BoJ to Publish Monthly Core CPI After Official CPI Slips
Japan’s central bank (BoJ) will start publishing a “Core CPI reference indicator” every month, released at 2:00 pm on the second business day after each official CPI print. The move comes after Japan’s official core CPI fell to 1.6% y/y in February—below the 2% benchmark and the lowest in four years—while BoJ still kept its policy rate at 0.75% (no hike in the latest decision).
BoJ’s likely message is that inflation pressure may be stronger than the headline numbers suggest. Analysts argue this monthly “core CPI reference indicator” functions as justification for a hawkish stance, implying policy could tighten even if official CPI remains weak. The article notes a key argument: government energy subsidies may suppress reported CPI, while the “core CPI” excluding fresh food and energy remains around 2.5%.
Politically, the timing is read as a subtle pushback against Prime Minister Shigeru Takaichi’s preference to keep rates unchanged after meetings with BoJ Governor Kazuo Ueda. Markets are already pricing the possibility of another hike by mid-2026, potentially toward 1.0%.
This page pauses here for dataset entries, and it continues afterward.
Calculated properties

trigonal SiO2 (space group P3121, #152), α-quartz structure, in uniaxial strain normal to (0001), lateral lattice held by r2SCAN (remark: not checked against measurements; another distortion may set in much earlier; the crystal gives way abruptly) => ideal strength with lateral strains fixed at zero (first peak in true stress) 62.6 GPa, ε_eng at peak tensile stress 42.8 %
a-InGaZnO4, O atom (of a hydroxyl; neighbours Ga at 1.89 Å (which has 4 O), Zn at 2.14 Å (4 O), Zn at 2.43 Å (4 O); H at 0.980 Å; 0.98 Å from the defect) at interstitial H (charge -1; as a hydroxyl; nearest metals Ga at 2.3 Å, Ga at 2.4 Å, Ga at 2.7 Å, Zn at 2.7 Å and Zn at 2.7 Å) by r2SCAN (remark: not checked against measurements; a learned potential made the glass; the structure isn't a minimum in HSE06; it may ionize in a larger cell; metals trap two of the electrons, and in HSE06 such forms are almost never as stable as charge +1; includes a lasting rearrangement of the glass; without the cell's charged background, about 0.2 eV higher per unit of positive charge; with the core hole its sign may differ) => ΔE_B(O 1s, initial state) with respect to the pristine-film O average 0.96 eV, O 1s binding energy shift without final-state effects, relative to the same atom in the absence of the defect 1.02 eV
MoCl5 adsorbed on Si(100)-(2×1) with one NH2 and one H per dimer, all NH2 on the same side of the row, coverage 0.85 per nm², intact by rev-vdW-DF2//r²SCAN+rVV10 (remark: not checked against measurements; partly dissociated, with a bond stretched by over 18%; a bond of the surface opens) => adsorption energy (negative if bound) -1.42 eV
Y-substituted polar orthorhombic ZrO2 with Y on 6.25% of cation sites and 1.56% of the O sites vacant to compensate it, (111) film at -1% biaxial strain, one quasi-random Zr30Y2O63 cell, single domain, axis 1 the long one and 3 along the polarization as counted from fluorite by LDA (remark: not checked against measurements) => 33 component of the piezoelectric stress tensor e -1.85 C/m², 31 component of the piezoelectric stress tensor e -0.53 C/m², 32 component of the piezoelectric stress tensor e -1.69 C/m², 15 component of the piezoelectric stress tensor e -0.04 C/m², 24 component of the piezoelectric stress tensor e 0.80 C/m²
a free-standing (100) film of 6 cation layers cut from monoclinic (P21/c) HfO2, with 1 × (O replaced by NH) on each face per 27 Å² cell by LDA on r²SCAN+rVV10 geometries (remark: not checked against measurements) => surface energy σ (mean of both faces, relative to the crystal and free NH3 and H2O at 0 K) 2.57 J/m2, E_form referenced to monoclinic P21/c bulk and free molecular NH3 and H2O at 0 K 726.2 meV per cation, substitution energy relative to the clean slab, per O replaced by NH, with NH3 as reactant and H2O as by-product (negative if exothermic) 0.902 eV
β-Si3N4 (space group P63/m, #176), selenium dopant on a nitrogen site (SeN), on the N site with 3 Si neighbours at a mean 1.74 Å, net spin 0 μB at charge +1 and 1 μB at charge 0, in a metastable form at charge 0 by HISS (remark: one charge is never the lowest (negative U); such barriers missed their lab check, and real ones can be far lower) => E_b,p (classical, CC diagram, q = 0 before capture) 1.85 eV
reaction MoO(Cp)* → Mo(Cp)* + O* on Mo(111) by rev-vdW-DF2 => Mo-O bond length in the transition state (breaking bond) 2.89 Å, magnitude of the imaginary vibrational wavenumber at the saddle point, slab kept rigid 140 cm⁻¹, net Bader charge of the adsorbate at the transition state -0.99 e, zero-point energy correction to the forward activation energy 0.09 eV
gas-phase reaction Sb(OiPr)3 + NH3 → Sb(NH2)(OiPr)2 + iPrOH by transition-state theory on r²SCAN-D4//PBE0-D3(BJ) (remark: not checked against measurements; the barrier from the reactants' complex may be much higher) => lg(k′/s⁻¹) at 200 °C and 100 Pa coreactant partial pressure, pseudo-first-order -3.1, lg(k′/s⁻¹) at 300 °C and 100 Pa coreactant partial pressure, pseudo-first-order -2.2, lg(k′/s⁻¹) at 400 °C and 100 Pa coreactant partial pressure, pseudo-first-order -1.6
clean (111) facet of Cu, inhibitor layer of benzotriazole (bound by benzotriazole → C6H4N3* + ½ H2), 1.48 nm² cell by RPBE//r²SCAN+rVV10 (remark: r2SCAN+rVV10 missed its lab check on layers' densities and losses) => stepwise reaction energy per added molecule for a coverage increase from 0 to 0.7 molecules/nm² 0.30 eV, stepwise reaction energy per added molecule for a coverage increase from 0.7 to 1.3 molecules/nm² 0.36 eV, stepwise reaction energy per added molecule for a coverage increase from 1.3 to 2 molecules/nm² 0.49 eV, stepwise reaction energy per added molecule for a coverage increase from 2 to 2.7 molecules/nm² 0.56 eV, stepwise reaction energy per added molecule for a coverage increase from 2.7 to 3.4 molecules/nm² 0.46 eV, stepwise reaction energy per added molecule for a coverage increase from 3.4 to 4 molecules/nm² 0.93 eV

According to GGA-PBEsol, VFeNi6 (Fm-3m) has a volume of 10.7 Å3/atom. At the RPBE level, Hf2 O8 Ti1 V1 (P2, no. 3) (remark: doubtful: the average over energy may be far from the value at the Fermi level itself, and can even change the other way) shows a density of electronic states g(E) within roughly 0.4 eV on either side of the Fermi level of 0.266 states/eV per atom and a spin polarization ratio near the Fermi energy of 99.22 %. According to GGA-PBE, Ta2NbN3 (P-6m2) (remark: doubtful: it includes the strain energy of another functional's geometry) has a relative energy vs. the Imm2 ordering with 50% heteroatomic pairs of 0.654 meV atom⁻¹. At the GGA-PBE level, SnTiFe2H2 (Amm2) shows a volume of 10.9 Å3/atom. According to PET-MAD-S 1.6 (machine-learned potential), Hf1 N3 Ti1 Zr1 (Imm2, no. 44) (+0.75% equibiaxial strain in (001)) has a volume of 11.3 Å3/atom. At the SevenNet-0 (machine-learned potential) level, rock-salt NbC (Fm-3m) (-0.8% biaxial strain in the (001) plane) shows a wavenumber of the lowest-lying optical phonon at the Brillouin zone centre (negative if imaginary) of 359.4 1/cm. At the HSE06@PBE level, a 2D sheet of Ga1 In2 Te3 (with the lattice vectors of In<sub>2</sub>GaSe<sub>3</sub>) shows a conduction band minimum below the vacuum level of 3.50 eV. According to GGA-PBEsol, C1 Ge3 (P3m1, no. 156) (-2.4% uniaxial deformation along [11-20], cell otherwise fixed) has a mean NN distance of 2.132 angstrom, a minimum first-shell coordination distance d<sub>min</sub> of C of 1.988 angstrom and a longest C bond length in the first coordination shell of 2.157 angstrom. According to r2SCAN meta-GGA, Mo1 Si4 Ti2 Zr1 (Pm, no. 6) has a density of electronic states g(E) within roughly 0.2 eV on either side of the Fermi level of 0.506 states/eV per atom. At the rev-vdW-DF2 level, Mo1 S6 Se2 W3 (Cm, no. 8) ([001] axis strained uniaxially by +0.8%) shows a computed bandgap energy of 0.77 eV. At the GGA-PBE level, Al1 Re2 V1 (F-43m, no. 216) ([001] axis strained uniaxially by +1.5%) shows a computed bandgap energy of 0.00 eV. At the GGA-PBE level, Ca2 Mg1 Pb2 Sr1 (Pmn2<sub>1</sub>, no. 31) shows a volume of 34.6 Å3/atom. At the optB88-vdW level, Ge1 O3 Ti1 (P4mm, no. 99) shows a volume of 12.9 Å3/atom. According to GGA-PBE, Al1 Ga2 In1 O6 (Cm, no. 8) has an electron effective mass m* of 0.25 mₑ. According to r2SCAN+D3(BJ), Sn2GeSiO8 (P2/m) (-3% biaxial strain in the (001) plane, other dimensions held) has a strain energy per atom of 34.66 meV atom⁻¹ and a mean in-plane stress σ<sub>∥</sub> (positive = tensile) of -18.66 GPa. According to MACE-MPA-0 (machine-learned potential), Cd1 Co2 O6 Si1 (P-3m1, no. 164) (remark: doubtful: it relaxed to a cell whose proportions differ from the given one's by over 8%; without LO-TO splitting) has a highest phonon wavenumber at q = 0 (without LO–TO splitting) of 617 1/cm. According to GGA-PBE, Ga1 Mg3 P1 (Pm-3m, no. 221) has an E<sub>f</sub> of -0.02 eV/atom. At the GGA-PBE level, ordered PtSi<sub>0.25</sub>Ge<sub>0.75</sub> (Pm, no. 6) (under 6 GPa pressure) shows a density of electronic states g(E) within roughly 0.2 eV on either side of the Fermi level of 0.248 states/eV per atom. According to r2SCAN meta-GGA, SC16 gallium arsenide has a volume of 21.1 Å3/atom. In experiments on GaAs (F-43m), the volume is 22.59 Å³/atom (diffraction). At the GGA-PBEsol level, Al1 Ga1 In2 Sb4 (Pmm2, no. 25) ([010] axis strained uniaxially by +1.5%) shows a volume of 31.9 Å3/atom. At the PBE+D3(BJ) level, Al1 As8 B7 (Imm2, no. 44) (remark: doubtful) shows a density of electronic states g(E) within roughly 0.4 eV on either side of the Fermi level of 0.061 states/eV per atom. According to HSE06@PBE, a 2D sheet of Bi2 In1 S6 Sb1 (remark: doubtful) has an IP of 6.22 eV. According to GGA-PBEsol, Au1 Cu2 Sn1 (Fm-3m, no. 225) has a density of electronic states g(E) within roughly 0.2 eV on either side of the Fermi level of 0.258 states/eV per atom and a mean magnitude of the group velocity on the Fermi surface of 11.01 10⁵ m/s. At the PBE0 level, titanium dioxide (Fd-3m, no. 227) shows a computed E<sub>g</sub>^dir of 5.728 eV. Experimentally, TiO2 (anatase, I41/amd) has a smallest direct gap of 3.98 eV (experiment quoted from earlier work). At the PBE+D3 level, wurtzite ZnS (P63mc) (+1.2% biaxial strain in the (0001) plane) shows a volume of 19.8 Å3/atom. In the lab, unstrained ZnS (P63mc) shows a volume of 19.81 Å³/atom (diffraction). At the LAK level, Al1 Co1 Cu1 Ti1 (Pmmm, no. 47) shows a density of electronic states g(E) within roughly 0.2 eV on either side of the Fermi level of 0.700 states/eV per atom and a mean magnitude of the group velocity on the Fermi surface of 3.350 10⁵ m/s. According to GGA-PBEsol, Cu5 Ni1 (C2/m, no. 12) (-1.5% equibiaxial strain in (001)) has a longest Ni bond length in the first coordination shell of 2.522 angstrom and a strain along the (001) plane normal of 1.073 %. At the vdW-DF-cx level, In3 Na5 O4 (C2/m, no. 12) shows an E<sub>f</sub> of -1.11 eV/atom. At the MACE-MPA-0 (machine-learned potential) level, a 2D sheet of hafnium diselenide (ε<sub>yy</sub> = +2.4%, other strain components zero, y in-plane and ⊥ shortest lattice vector) shows a strain energy per atom of 4.675 meV atom⁻¹ and a σ<sub>2D</sub> (uniaxial, tensile positive) of 1.464 N/m. According to HSE06@PBE, a sheet of Sb4Se3Te3 (+1.5% uniaxial strain along a shortest lattice vector) has an IP of 5.46 eV. At the GGA-PBEsol level, orthorhombic indium monosulfide (under 3 GPa pressure) shows a wavenumber of the lowest-lying optical phonon at the Brillouin zone centre (negative if imaginary) of 37.92 1/cm. At the vdW-DF level, thallium gallium telluride (P-6m2, no. 187) (remark: doubtful: it includes the strain energy of another functional's geometry) shows an E<sub>f</sub> of -0.16 eV/atom.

For traders, the “core CPI reference indicator” is a new monthly catalyst that could shift yen rates expectations and risk sentiment around carry trades.
Bearish
This is bearish for crypto primarily because it increases the probability of a hawkish BoJ path. By launching a monthly “core CPI” reference after headline inflation has fallen, the BoJ is effectively preparing the market for tighter policy (faster yen tightening / less carry-trade support). Historically, when Japan delivers hawkish surprises or adds credibility to future hikes, the yen often strengthens and global liquidity sentiment deteriorates—conditions that have typically pressured risk assets like crypto.
Short term: the new monthly data release can create repeated FX-rate repricing (yen rates expectations). That can trigger short-term risk-off moves, widening volatility and pressuring leveraged positions.
Long term: if the market increasingly believes inflation is stickier on a core basis (the article cites ~2.5% ex food/energy vs 1.6% headline core), rates could grind higher toward ~1.0% by mid-2026. A sustained higher-rate path generally reduces speculative carry demand and can dampen crypto inflows.
However, the signal is not an immediate hike—rates are still at 0.75%—so the effect may be gradual and headline-driven around each CPI print.